Other Women Can Be The Worst

lookatthosetinyarms

I have to re-write this post which frustrates me.I lost it.  The whole point was about some woman from the midwest with over-processed hair, with over smugness.  Who kept grabbing my body during business stuff.  I asked her twice, I asked her keatin hair, her fake boobs, her collagen lips, her botox face twice.    She acted like she couldn’t hear me.

When my moment came finally to show what I had been working on, she interrupted me, she said, “Oh even these arms are so cute, look at these tiny little arms!”  and she grabbed my arm.   I looked out at the conference room, I saw cabinet file boss looking like this is normal behavior, I saw the friend that I fucked the other night,who also comes from money looking like this is kind of entertaining.   I saw the Jewish CPA looking confused and hungover.  I saw the Chinese business man leaning forward.

I am on stage with midwestern cunt.  I did not know how to react.   I got her off my arm,what a creeper.   Women can be the worst.   She pretends to compliment me while undermining everything I have given my heart into.  I look back into the room of men.
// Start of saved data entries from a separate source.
{"compound": "GaAgV2", "space_group": "No. 123", "method": "r2SCAN+SOC", "density of states within about 0.2 eV of the Fermi level [states/eV per atom]": 0.864, "mean Fermi velocity [10⁵ m/s]": 3.302}
{"compound": "SnAuSb", "space_group": "No. 156", "method": "LDA", "density of states within about 0.2 eV of the Fermi level [states/eV per atom]": 0.428, "mean Fermi velocity [10⁵ m/s]": 11.38}
{"compound": "ZnNi4La2Ge3", "space_group": "No. 115", "system": "on the lattice of La2Rh4ZnGe3", "method": "r²SCAN", "density of states within about 0.2 eV of the Fermi level [states/eV per atom]": 0.706}
{"compound": "NbTi2ZrN4", "space_group": "No. 160", "system": "on the lattice of ZrTi2VN4", "method": "HSE", "density of states within about 0.2 eV of the Fermi level [states/eV per atom]": 0.315}
{"compound": "InGaNBi", "space_group": "No. 156", "method": "r²SCAN", "density of states within about 0.2 eV of the Fermi level [states/eV per atom]": 0.201}
{"compound": "AgAuPtY", "space_group": "No. 119", "system": "+0.5% uniaxial strain along [001]", "method": "GGA-PBEsol", "density of states within about 0.2 eV of the Fermi level [states/eV per atom]": 0.341, "mean Fermi velocity [10⁵ m/s]": 5.955, "energy relative to the unstrained cell [meV/atom]": 0.130, "uniaxial stress, positive in tension [GPa]": 0.594}
{"compound": "Al2Cu2MgBa", "space_group": "No. 164", "method": "LDA", "density of states within about 0.2 eV of the Fermi level [states/eV per atom]": 0.512}
{"compound": "PtNiMnSc", "space_group": "No. 216", "method": "MS2", "density of states within about 0.2 eV of the Fermi level [states/eV per atom]": 0.701, "mean Fermi velocity [10⁵ m/s]": 4.602, "spin polarisation near the Fermi level [%]": -26.60, "largest spin moment on one atom [μB]": 4.035}
{"compound": "SnNi2Ba2SbGe4", "space_group": "No. 38", "method": "HSE", "density of states within about 0.2 eV of the Fermi level [states/eV per atom]": 0.298}
{"compound": "Pd6ZrSb", "space_group": "No. 123", "method": "HSE", "density of states within about 0.2 eV of the Fermi level [states/eV per atom]": 0.377}
{"compound": "Zn3AuPd2", "space_group": "No. 123", "method": "GGA-PBEsol", "density of states within about 0.2 eV of the Fermi level [states/eV per atom]": 0.275}
{"compound": "kotulskite (PdTe)", "space_group": "P63/mmc", "system": "-1.5% uniaxial strain along [0001]", "method": "r²SCAN", "density of states within about 0.2 eV of the Fermi level [states/eV per atom]": 0.509, "mean Fermi velocity [10⁵ m/s]": 5.868, "energy relative to the unstrained cell [meV/atom]": 1.488, "uniaxial stress, positive in tension [GPa]": -1.552}
{"compound": "AlPt4Ti", "space_group": "No. 65", "method": "GGA-PBEsol", "density of states within about 0.2 eV of the Fermi level [states/eV per atom]": 0.441}
{"compound": "SnSeTe", "space_group": "No. 164", "method": "rVV10", "density of states within about 0.2 eV of the Fermi level [states/eV per atom]": 0.664}
{"compound": "RuCaBa2O6", "space_group": "No. 87", "method": "GGA-PBEsol", "remark": "not the ground state", "density of states within about 0.2 eV of the Fermi level [states/eV per atom]": 0.528, "spin polarisation near the Fermi level [%]": 80.58, "shear modulus (Hill average) [GPa]": 40.81, "Young's modulus (Hill average) [GPa]": 110.1, "elastic constant C11 [GPa]": 192.1, "elastic constant C12 [GPa]": 94.71}
{"compound": "Co2RuNb", "space_group": "No. 123", "system": "on the lattice of VRuCo2", "method": "LDA (VWN)", "density of states within about 0.2 eV of the Fermi level [states/eV per atom]": 0.907, "mean Fermi velocity [10⁵ m/s]": 3.734, "largest spin moment on one atom [μB]": 0.000}
{"compound": "1T-PdSe2", "system": "-1% uniaxial strain along [0001]", "method": "GGA-PBEsol", "density of states within about 0.2 eV of the Fermi level [states/eV per atom]": 0.415, "mean Fermi velocity [10⁵ m/s]": 5.833, "energy relative to the unstrained cell [meV/atom]": 0.392, "uniaxial stress, positive in tension [GPa]": -0.628}
{"compound": "ZnCuRu2", "space_group": "No. 99", "method": "HSE", "density of states within about 0.2 eV of the Fermi level [states/eV per atom]": 0.370, "mean Fermi velocity [10⁵ m/s]": 5.830, "shear modulus (Hill average) [GPa]": 107.8, "Young's modulus (Hill average) [GPa]": 272.7, "elastic constant C11 [GPa]": 369.8, "elastic constant C12 [GPa]": 99.91}
{"compound": "CrWHf4", "space_group": "No. 123", "method": "SCAN+rVV10", "density of states within about 0.2 eV of the Fermi level [states/eV per atom]": 1.309, "spin polarisation near the Fermi level [%]": -0.33, "largest spin moment on one atom [μB]": 3.067}
{"compound": "PtPdEu2Ge6", "space_group": "No. 38", "method": "optB86b-vdW+U+SOC", "density of states within about 0.2 eV of the Fermi level [states/eV per atom]": 0.325, "largest spin moment on one atom [μB]": 6.689, "largest orbital moment on one atom, in size [μB]": 0.035}
{"compound": "SnInCu6", "space_group": "No. 187", "system": "on the lattice of Ni6InSn", "method": "r²SCAN", "density of states within about 0.2 eV of the Fermi level [states/eV per atom]": 0.271}
{"compound": "V3Zr3SiAs2", "space_group": "No. 189", "system": "on the lattice of Zr3Ti3SiAs2", "method": "AM05", "density of states within about 0.2 eV of the Fermi level [states/eV per atom]": 0.798, "spin polarisation near the Fermi level [%]": 50.58, "largest spin moment on one atom [μB]": 0.995}
{"compound": "PdAu", "space_group": "No. 187", "method": "r²SCAN", "density of states within about 0.2 eV of the Fermi level [states/eV per atom]": 0.582, "mean Fermi velocity [10⁵ m/s]": 5.523, "Drude plasma energy (mean over directions) [eV]": 5.832, "Drude plasma energy (in the basal plane) [eV]": 6.195, "Drude plasma energy (along c) [eV]": 5.026, "resistivity times mean free path, ρλ (mean over directions) [10⁻¹⁶ Ω m²]": 9.475}
{"compound": "antiperovskite Lu3AlC", "space_group": "Pm-3m", "method": "r²SCAN", "density of states within about 0.2 eV of the Fermi level [states/eV per atom]": 0.123}
{"compound": "PtRuSc2", "space_group": "No. 123", "system": "+2% biaxial strain in the (100) plane", "method": "r²SCAN", "remark": "doubtful", "density of states within about 0.2 eV of the Fermi level [states/eV per atom]": 0.217, "mean Fermi velocity [10⁵ m/s]": 5.610}
{"compound": "FeSi2", "space_group": "No. 225", "system": "+1.2% biaxial strain in the (001) plane", "method": "r²SCAN", "density of states within about 0.2 eV of the Fermi level [states/eV per atom]": 0.839, "mean Fermi velocity [10⁵ m/s]": 4.248, "energy relative to the unstrained cell [meV/atom]": 1.108, "mean in-plane stress, positive in tension [GPa]": 1.523}
{"compound": "Ga3AsBi2", "space_group": "No. 119", "method": "GGA-PBEsol", "density of states within about 0.2 eV of the Fermi level [states/eV per atom]": 0.089}
{"compound": "CsCl-type CoSi", "space_group": "No. 221", "system": "+6.75% shear strain between [001] and [110]", "method": "GGA-PBEsol", "density of states within about 0.2 eV of the Fermi level [states/eV per atom]": 0.887, "mean Fermi velocity [10⁵ m/s]": 2.532, "spin polarisation near the Fermi level [%]": -54.44, "largest spin moment on one atom [μB]": 0.474, "energy relative to the unstrained cell [meV/atom]": 12.46, "shear stress [GPa]": 5.998}
{"compound": "PdRh5", "space_group": "No. 123", "method": "GGA-PBEsol", "density of states within about 0.2 eV of the Fermi level [states/eV per atom]": 1.439, "Drude plasma energy (mean over directions) [eV]": 7.910, "Drude plasma energy (in the basal plane) [eV]": 8.164, "Drude plasma energy (along c) [eV]": 7.377, "resistivity times mean free path, ρλ (mean over directions) [10⁻¹⁶ Ω m²]": 4.021, "resistivity times mean free path, ρλ (in the basal plane) [10⁻¹⁶ Ω m²]": 3.740}
{"compound": "Zr2Ru3PdSi3", "space_group": "Amm2", "method": "HSE12", "density of states within about 0.2 eV of the Fermi level [states/eV per atom]": 0.413}
{"compound": "Pd3V", "space_group": "No. 221", "method": "LAK", "remark": "not the ground state", "density of states within about 0.2 eV of the Fermi level [states/eV per atom]": 1.212, "mean Fermi velocity [10⁵ m/s]": 2.577, "spin polarisation near the Fermi level [%]": 77.25, "largest spin moment on one atom [μB]": 1.739}
{"compound": "W3MoN4", "space_group": "No. 38", "method": "GGA-PBEsol", "density of states within about 0.2 eV of the Fermi level [states/eV per atom]": 0.503, "shear modulus (Hill average) [GPa]": 176.5, "Young's modulus (Hill average) [GPa]": 460.8, "Poisson's ratio (Hill average)": 0.305, "longitudinal speed of sound in a polycrystal [km/s]": 6.578, "transverse speed of sound in a polycrystal [km/s]": 3.482}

I have a marriage in the shits, these guys, I don’t know what they know. I forgive myself a  bit.Why would I not fall into their arms when women can be so demeaning.

I go back to work, the very cool woman who I work closely with,who by the way is blonde, thin , and has tits.   Sometimes they seem like the only nice people to me.  I can tell she is picking up on my distress.  “Is there anything I can do?” she asks,her eyes look teary.    I don’t think  so, I say, “Let’s just work” so we do.


I Fucked Him Anyway

I wasn’t interested, I wasn’t uninterested. His bigness made me curious.  Tall, which I know me, doesn’t mean much, but taller than most,broader.  I wondered how he would feel.    I am under file-cabinet’s boss control completely, I don’t even know if he is interested in me, really.   I had a dream that he held me down and spit in my face.  I woke up upset.  Total submission. Still he is not around a lot.

So yeah,  his friend bought me dinner, we went for a walk, a drink.

Then we were back at his place.  I acted so docile.  I don’t know why I do that.  I sucked his dick, but he was anxious, so he laid me back on his bed.  It didn’t hurt very much, His body-weight didn’t hurt, I sank into his mattress.  I made him promise not to tell anyone.  How can I tell?  I think men tell.  Will I get fired?

All I could think later is at least I was wearing my favorite bra.